Post by tinalouise on Oct 30, 2009 19:13:01 GMT -5
Another event and another chance to chat with Wes, Jason and also Meryl Streep.
Apple Store, Soho 103 Prince St. 212-226-3126
Meet Filmmaker Wes Anderson and Actors Meryl Streep and Jason Schwartzman, "Fantastic Mr. Fox"
Join visionary director Wes Anderson as he and actors Meryl Streep and Jason Schwartzman discuss their new animated film, "Fantastic Mr. Fox," based on renowned author Roald Dahl’s classic book. Anderson utilized classic handmade stop motion techniques to tell the story from the best-selling children’s book. 20th Century Fox will release "Fantastic Mr. Fox" in theaters on November 13. November 11, 7:00 p.m.
In 'Fantastic Mr. Fox,' The Dazzle Is In The Details by Kenneth Turan
Fantastic Mr. Fox goes to your head like too much champagne — which is what you'd expect with George Clooney and Meryl Streep voicing Mr. and Mrs. Fox, the Nick and Nora Charles of the forest world.
The film follows the plot of the Roald Dahl book, which is a battle of wits between the larcenous title character and the combined forces of Boggis, Bunce and Bean. They're not a law firm, but three of the meanest, nastiest, ugliest farmers in Mr. Fox's part of the world. And the richest.
Mr. Fox swore off robbing these three once he and Mrs. Fox became parents, but he still has the yen. Working with Kylie the Opossum, an old partner in crime, Mr. Fox plans that film-noir movie staple, One Last Job that will set him up for life. Mrs. Fox, not surprisingly, is unamused when she catches them in the act.
As written by director Wes Anderson and Noah Baumbach, the film's ultrasophisticated characters do run the risk of sounding a little too arch. Then again, they're animals, which is a big help when it comes to keeping things grounded.

→ **Using the information**
(A) Decide whether each of these statements agrees with the post about "Fantastic Mr. Fox", answering yes or no and quoting the words that settle it. (i) The Apple Store event begins at 7:00 p.m. on November 13. (ii) Boggis, Bunce and Bean are farmers. (iii) Mrs. Fox is amused when she catches Mr. Fox and Kylie in the act.
(B) Using the post about "Fantastic Mr. Fox", explain in one or two sentences why Mr. Fox plans "One Last Job" even though he had sworn off robbing the three farmers.

→ **Supplied data**
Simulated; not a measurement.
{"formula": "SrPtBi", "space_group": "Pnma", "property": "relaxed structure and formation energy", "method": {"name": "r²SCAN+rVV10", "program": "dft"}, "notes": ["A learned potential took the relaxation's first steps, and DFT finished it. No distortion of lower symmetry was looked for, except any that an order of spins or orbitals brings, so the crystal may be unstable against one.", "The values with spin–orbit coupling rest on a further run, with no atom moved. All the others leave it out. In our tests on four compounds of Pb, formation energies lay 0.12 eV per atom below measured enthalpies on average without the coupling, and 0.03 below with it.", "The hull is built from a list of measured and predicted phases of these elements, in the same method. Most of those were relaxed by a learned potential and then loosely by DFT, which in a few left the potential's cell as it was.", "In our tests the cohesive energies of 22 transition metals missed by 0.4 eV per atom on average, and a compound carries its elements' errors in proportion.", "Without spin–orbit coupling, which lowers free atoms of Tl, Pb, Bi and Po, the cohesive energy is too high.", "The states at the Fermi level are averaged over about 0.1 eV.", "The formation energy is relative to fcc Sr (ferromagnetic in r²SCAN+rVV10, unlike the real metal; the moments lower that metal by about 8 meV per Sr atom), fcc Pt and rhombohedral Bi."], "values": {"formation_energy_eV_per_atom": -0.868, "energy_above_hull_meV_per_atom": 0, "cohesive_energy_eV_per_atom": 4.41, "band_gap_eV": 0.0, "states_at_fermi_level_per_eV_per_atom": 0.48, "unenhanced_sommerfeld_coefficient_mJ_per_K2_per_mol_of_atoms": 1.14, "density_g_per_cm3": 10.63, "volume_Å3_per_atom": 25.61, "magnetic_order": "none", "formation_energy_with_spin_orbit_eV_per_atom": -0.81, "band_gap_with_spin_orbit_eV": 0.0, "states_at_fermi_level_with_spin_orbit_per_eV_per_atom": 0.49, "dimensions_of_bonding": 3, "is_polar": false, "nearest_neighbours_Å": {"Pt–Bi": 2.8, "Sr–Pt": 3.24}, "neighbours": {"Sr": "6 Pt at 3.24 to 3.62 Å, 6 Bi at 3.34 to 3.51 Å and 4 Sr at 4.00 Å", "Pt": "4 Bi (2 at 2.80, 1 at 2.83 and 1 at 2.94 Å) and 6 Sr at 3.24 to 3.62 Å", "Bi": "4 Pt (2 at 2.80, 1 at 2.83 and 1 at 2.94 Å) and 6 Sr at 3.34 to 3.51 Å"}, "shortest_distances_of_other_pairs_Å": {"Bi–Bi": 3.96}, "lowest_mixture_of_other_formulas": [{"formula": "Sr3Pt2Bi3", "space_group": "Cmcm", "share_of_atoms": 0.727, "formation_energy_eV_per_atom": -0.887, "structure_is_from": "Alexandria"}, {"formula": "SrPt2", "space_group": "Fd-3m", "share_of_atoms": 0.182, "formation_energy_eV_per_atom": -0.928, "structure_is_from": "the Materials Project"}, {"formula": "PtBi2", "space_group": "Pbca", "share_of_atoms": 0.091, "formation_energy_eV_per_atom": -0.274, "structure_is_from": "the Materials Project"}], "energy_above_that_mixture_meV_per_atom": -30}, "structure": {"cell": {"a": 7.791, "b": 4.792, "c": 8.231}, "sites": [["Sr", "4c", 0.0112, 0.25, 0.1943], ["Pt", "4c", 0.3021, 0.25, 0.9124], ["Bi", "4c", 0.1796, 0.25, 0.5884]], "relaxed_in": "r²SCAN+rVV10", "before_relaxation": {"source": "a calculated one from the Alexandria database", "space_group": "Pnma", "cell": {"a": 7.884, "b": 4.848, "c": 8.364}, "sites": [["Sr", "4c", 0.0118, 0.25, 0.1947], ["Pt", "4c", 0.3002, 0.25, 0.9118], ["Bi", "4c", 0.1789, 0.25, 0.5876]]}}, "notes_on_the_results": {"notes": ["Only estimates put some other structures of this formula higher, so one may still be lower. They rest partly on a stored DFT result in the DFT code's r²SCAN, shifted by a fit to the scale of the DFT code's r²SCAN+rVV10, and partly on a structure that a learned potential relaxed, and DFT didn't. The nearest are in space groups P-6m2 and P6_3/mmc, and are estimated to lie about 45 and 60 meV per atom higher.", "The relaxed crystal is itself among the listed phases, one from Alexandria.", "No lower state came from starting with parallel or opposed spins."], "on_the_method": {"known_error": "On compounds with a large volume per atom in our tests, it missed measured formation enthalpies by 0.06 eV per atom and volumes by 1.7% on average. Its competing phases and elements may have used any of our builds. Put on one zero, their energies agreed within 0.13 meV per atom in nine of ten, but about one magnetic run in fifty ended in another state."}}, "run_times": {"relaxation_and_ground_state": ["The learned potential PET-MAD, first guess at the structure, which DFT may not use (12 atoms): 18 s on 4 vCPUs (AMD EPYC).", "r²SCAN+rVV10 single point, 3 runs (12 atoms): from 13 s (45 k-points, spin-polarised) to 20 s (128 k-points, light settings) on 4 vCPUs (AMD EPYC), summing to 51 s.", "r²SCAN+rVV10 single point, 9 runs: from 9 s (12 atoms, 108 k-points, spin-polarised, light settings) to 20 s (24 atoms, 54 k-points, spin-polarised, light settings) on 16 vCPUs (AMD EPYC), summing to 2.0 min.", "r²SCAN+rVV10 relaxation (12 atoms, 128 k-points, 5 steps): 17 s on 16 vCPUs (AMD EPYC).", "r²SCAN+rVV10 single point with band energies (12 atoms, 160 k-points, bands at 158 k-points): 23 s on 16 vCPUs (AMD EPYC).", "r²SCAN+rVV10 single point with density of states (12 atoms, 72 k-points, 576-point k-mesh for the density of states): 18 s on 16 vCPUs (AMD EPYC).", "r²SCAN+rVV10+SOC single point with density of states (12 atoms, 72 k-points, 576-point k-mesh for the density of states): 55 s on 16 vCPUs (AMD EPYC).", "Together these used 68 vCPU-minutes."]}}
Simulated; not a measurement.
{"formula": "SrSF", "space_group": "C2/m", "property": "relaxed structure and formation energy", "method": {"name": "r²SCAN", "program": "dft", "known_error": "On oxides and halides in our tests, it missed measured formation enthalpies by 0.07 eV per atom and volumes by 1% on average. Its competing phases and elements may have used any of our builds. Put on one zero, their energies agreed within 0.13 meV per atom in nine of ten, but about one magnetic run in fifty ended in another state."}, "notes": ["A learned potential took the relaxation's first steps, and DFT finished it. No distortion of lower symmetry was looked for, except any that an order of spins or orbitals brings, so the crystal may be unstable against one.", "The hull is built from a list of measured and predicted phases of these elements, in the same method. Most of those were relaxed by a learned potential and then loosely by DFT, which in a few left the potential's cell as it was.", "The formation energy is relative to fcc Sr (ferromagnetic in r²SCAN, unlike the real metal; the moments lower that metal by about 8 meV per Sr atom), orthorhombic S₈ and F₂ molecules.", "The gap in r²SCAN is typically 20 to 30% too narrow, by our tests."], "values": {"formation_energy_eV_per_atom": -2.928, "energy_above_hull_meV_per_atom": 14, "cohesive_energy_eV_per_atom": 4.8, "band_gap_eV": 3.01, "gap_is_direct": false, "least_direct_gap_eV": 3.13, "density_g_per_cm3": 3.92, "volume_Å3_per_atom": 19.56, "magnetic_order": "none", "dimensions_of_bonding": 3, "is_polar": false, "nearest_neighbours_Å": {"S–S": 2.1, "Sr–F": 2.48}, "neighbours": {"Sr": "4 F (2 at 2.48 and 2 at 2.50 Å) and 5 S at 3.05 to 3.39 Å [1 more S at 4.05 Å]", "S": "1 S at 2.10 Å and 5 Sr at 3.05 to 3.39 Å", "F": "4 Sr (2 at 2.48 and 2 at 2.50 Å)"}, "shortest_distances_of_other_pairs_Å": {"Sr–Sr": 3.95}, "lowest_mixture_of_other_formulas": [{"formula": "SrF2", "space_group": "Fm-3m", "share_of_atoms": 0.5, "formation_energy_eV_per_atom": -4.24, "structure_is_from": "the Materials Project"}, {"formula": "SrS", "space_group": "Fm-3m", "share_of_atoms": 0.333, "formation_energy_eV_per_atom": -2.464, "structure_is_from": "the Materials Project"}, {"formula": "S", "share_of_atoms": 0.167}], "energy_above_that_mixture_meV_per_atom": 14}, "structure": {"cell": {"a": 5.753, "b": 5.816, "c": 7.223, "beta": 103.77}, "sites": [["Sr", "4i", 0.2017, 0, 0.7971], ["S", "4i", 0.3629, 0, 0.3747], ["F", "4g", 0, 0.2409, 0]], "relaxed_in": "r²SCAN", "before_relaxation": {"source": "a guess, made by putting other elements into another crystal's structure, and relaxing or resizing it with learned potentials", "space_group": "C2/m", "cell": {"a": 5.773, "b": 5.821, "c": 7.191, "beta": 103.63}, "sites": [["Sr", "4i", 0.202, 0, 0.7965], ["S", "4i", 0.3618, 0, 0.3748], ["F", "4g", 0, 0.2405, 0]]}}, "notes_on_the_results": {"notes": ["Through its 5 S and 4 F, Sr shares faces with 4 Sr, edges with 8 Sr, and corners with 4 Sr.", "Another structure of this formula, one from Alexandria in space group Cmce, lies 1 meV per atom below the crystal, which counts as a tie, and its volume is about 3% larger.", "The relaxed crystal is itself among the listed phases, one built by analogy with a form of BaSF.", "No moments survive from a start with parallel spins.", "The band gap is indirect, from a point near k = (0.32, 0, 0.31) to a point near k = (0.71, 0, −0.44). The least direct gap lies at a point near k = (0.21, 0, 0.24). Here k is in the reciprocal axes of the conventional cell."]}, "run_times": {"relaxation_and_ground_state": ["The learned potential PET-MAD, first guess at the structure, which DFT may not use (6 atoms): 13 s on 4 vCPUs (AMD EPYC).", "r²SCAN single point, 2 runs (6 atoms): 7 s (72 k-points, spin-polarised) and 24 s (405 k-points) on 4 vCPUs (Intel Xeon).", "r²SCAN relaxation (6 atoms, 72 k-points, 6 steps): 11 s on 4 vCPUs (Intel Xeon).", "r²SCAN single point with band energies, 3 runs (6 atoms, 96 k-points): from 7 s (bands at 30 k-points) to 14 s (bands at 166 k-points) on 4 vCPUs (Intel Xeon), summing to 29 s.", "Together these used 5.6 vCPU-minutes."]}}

→ **Task answers**
(A)
(i) No: "November 11, 7:00 p.m."
(ii) Yes: "three of the meanest, nastiest, ugliest farmers in Mr. Fox's part of the world"
(iii) No: "Mrs. Fox, not surprisingly, is unamused when she catches them in the act."

(B) Mr. Fox gave up robbing the farmers once he and Mrs. Fox became parents, but he still has the yen for it. He plans one last job that will set him up for life.